In some ways this a very pragmatic bill, similar to legalizing prostitution or buying and selling pollution credits. Try this analogy. Little Gerogie has been caught with his hand in the cookie jar before dinner time and now has no appetite for the bill of rights. He doesn’t eat the cookies himself, he just gives them to his friends because he doesn’t have a clue what to do about 9/11 and he thinks if they have the cookies they will be distracted and will think he’ s doing something.
Mommy and Daddy are quite busy working double shifts to pay for everything. For instance they’re ten million short for the Denver convention, and they just don’t have the time and energy to do FISA, er cookies right. Besides, once Georgie is off to boarding school, he and his playmates won’t have the opportunity for cookies anymore. And the twins. Little Barack and Hillary both want to go to college, but they can only send one, so Mommy and Daddy are busy with that mess too. So instead of sending Georgie off to cookie boot camp, they want to stop little Georgie from putting his hand in the cookie jar in the first place until they can get him out of the house and have time to deal with it.
So here’s what they come up with. They exchange the cookies for muffins. Harder to get out of the jar without being noticed. Then they say it’s okay to eat as many muffins as possible before mealtime as long as you put a little check mark on the little chart next to the muffin jar. Of course you will have to explain later what you did with all those muffins and count them and so forth, but for now just take the muffins and let someone know you took them.

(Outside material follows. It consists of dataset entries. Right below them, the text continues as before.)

At the PBEsol level, CdHg5S6 in P1 shows a mh* (harmonic average over directions) of 1.823 m₀.
At the r2SCAN level, SrPbZr2O6 in P4/mmm (remark: doubtful) shows a conduction-band effective mass of 0.81 m₀.
At the BLYP level, an isolated sheet of indium oxychloride shows an electron affinity (EA) of 5.15 eV.
According to PET-OMat-S+D3(BJ) (machine-learned potential), TaNbP2 in Imm2 (+2% biaxial strain in the (100) plane) (remark: without LO-TO splitting) has a highest-frequency Γ mode without LO–TO splitting of 387 cm^-1.
At the PET-MAD-S 1.6 (machine-learned potential) level, α-GeTe in R3m shows an elastic stiffness c44 of 31.59 GPa, a polycrystalline Poisson's ratio ν (Hill average) of 0.189, a vL (polycrystal) of 3.260 km/s, a polycrystalline transverse sound velocity of 2.018 km/s and an elastic Debye temperature θD of 218.6 K. As measured, it has a Poisson's ratio of 0.27 (resonant ultrasound spectroscopy at room temperature), a longitudinal speed of sound of 3.3 km/s (polycrystal, resonant ultrasound spectroscopy), a transverse speed of sound of 1.959 km/s (rhombohedral, ceramic, 300 K, ultrasonic flaw detector) and a Debye temperature of 166 K (calorimetric, from liquid-helium-range heat capacity).
At the r2SCAN level, 4H-silicon carbide (-1.2% biaxial strain in the (0001) plane) shows a conduction-band effective mass of 0.34 m₀. In the lab, unstrained SiC (4H, P63mc) shows an electron mass of 0.4 m_e (per valley with 3 valleys, used for Richardson constant on (0001)).
According to PBEsol, manganese arsenide in Pnma (-1% biaxial strain in the (001) plane) has an average DOS within approximately ±0.2 eV of the Fermi level of 0.532 states/eV per atom, a DOS spin polarization near EF of -43.20 %, a largest on-site spin moment of 1.630 μ_B, an energy difference ΔE with respect to the unstrained lattice of 2.124 meV/atom and a direction-averaged in-plane stress σip (positive for tension) of -2.674 GPa. When unstrained MnAs (P63/mmc) is measured, the ordered moment is 3.3 μB (for Mn, at 4 K, by neutron diffraction).
At the AM05 level, Al4P3As in P-4m2 shows a bulk modulus B0 of 80 GPa.
At the PET-OMat-S+D3(BJ) (machine-learned potential) level, Sn5S3Se7 in Cm (+0.8% biaxial strain in the (010) plane) shows an energy difference ΔE with respect to the unstrained lattice of 0.689 meV/atom and a direction-averaged in-plane stress σip (positive for tension) of 0.579 GPa.
At the PBEsol level, CdN2 in Pna21 shows a mean atomic volume of 11.9 A^3/atom.
According to PBE, MnFePtPd in Pmmm (remark: not the ground state) has a formation enthalpy of -0.15 eV/atom.
According to MACE-MPA-0 (machine-learned potential), AuCr2CoO4 in C2/m has a lowest ω_opt(Γ) (< 0 if imaginary) of 61.08 cm^-1.
According to PBEsol, Fe2TeSe in P-6m2 (at 3 GPa) has an average DOS within approximately ±0.4 eV of the Fermi level of 1.178 states/eV per atom, a DOS spin polarization near EF of -31.41 % and a largest on-site spin moment of 2.731 μ_B.
At the PBEsol level, GaAlNP in R3m shows a bulk modulus B0 of 116 GPa.
According to BLYP, Pb2TiSnO6 in Fm-3m has a computed band-gap energy of 2.18 eV.
According to SevenNet-0 (machine-learned potential), HfZrGe2O8 in C222 has a lowest ω_opt(Γ) (< 0 if imaginary) of 66.29 cm^-1.
According to MACE-MPA-0 (machine-learned potential), FePt2Au in P4/mmm (remark: not the ground state; without LO-TO splitting) has a highest-frequency Γ mode without LO–TO splitting of 170 cm^-1.
At the PBEsol+U level, Ti4In2CO in P-3m1 (-1% biaxial strain in the (0001) plane) shows a computed band-gap energy of 0.00 eV.
At the optB86b-vdW level, Heusler Ni2MnIn (-2.4% biaxial strain in the (001) plane, other dimensions held) shows an average DOS within approximately ±0.2 eV of the Fermi level of 0.672 states/eV per atom, a mean Fermi speed of 4.527 10⁵ m/s, a DOS spin polarization near EF of -33.65 % and a largest on-site spin moment of 3.427 μ_B. Measurements on unstrained Ni2MnIn (Fm-3m) find an ordered moment of 3.7 μB (for Mn, 15 K, XMCD).
According to r2SCANh, Li2TaPO6 in R-3 has a computed minimum direct band gap of 5.198 eV.
At the PBE level, InAgSi2O6 in I-42m (at 12 GPa) shows a mean atomic volume of 9.1 A^3/atom.
At the PET-OMAD-S (machine-learned potential) level, Cu3TaSe3S in R3m (+1.5% biaxial strain in the (11-20) plane, other dimensions held) shows an energy difference ΔE with respect to the unstrained lattice of 2.661 meV/atom and a direction-averaged in-plane stress σip (positive for tension) of 1.272 GPa.
According to PBEsol, TaSi2C3 in P3m1 (-0.5% biaxial strain in the (0001) plane) has a mean atomic volume of 11.5 A^3/atom.
According to RPBE, V2SSe2 in P-3m1 has an average DOS within approximately ±0.2 eV of the Fermi level of 0.658 states/eV per atom, a DOS spin polarization near EF of 99.83 % and a largest on-site spin moment of 1.843 μ_B.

And if you’re out of the house and need a muffin really quick, here’s a dime for mad money, just have the attorney general call an emergency and you get more muffins as long as you keep putting a check in the box next to the jar.
Of course, now that it’s okay to eat before meals, we don’t want to know about all the friends you gave those cookies to before–I mean, that’s all legal now, so why get upset over something that was not okay before but is okay now.
Hope you don’t mind all the cholesterol–don’t get any arterial plaque or stroke out or anything, now, y’hear?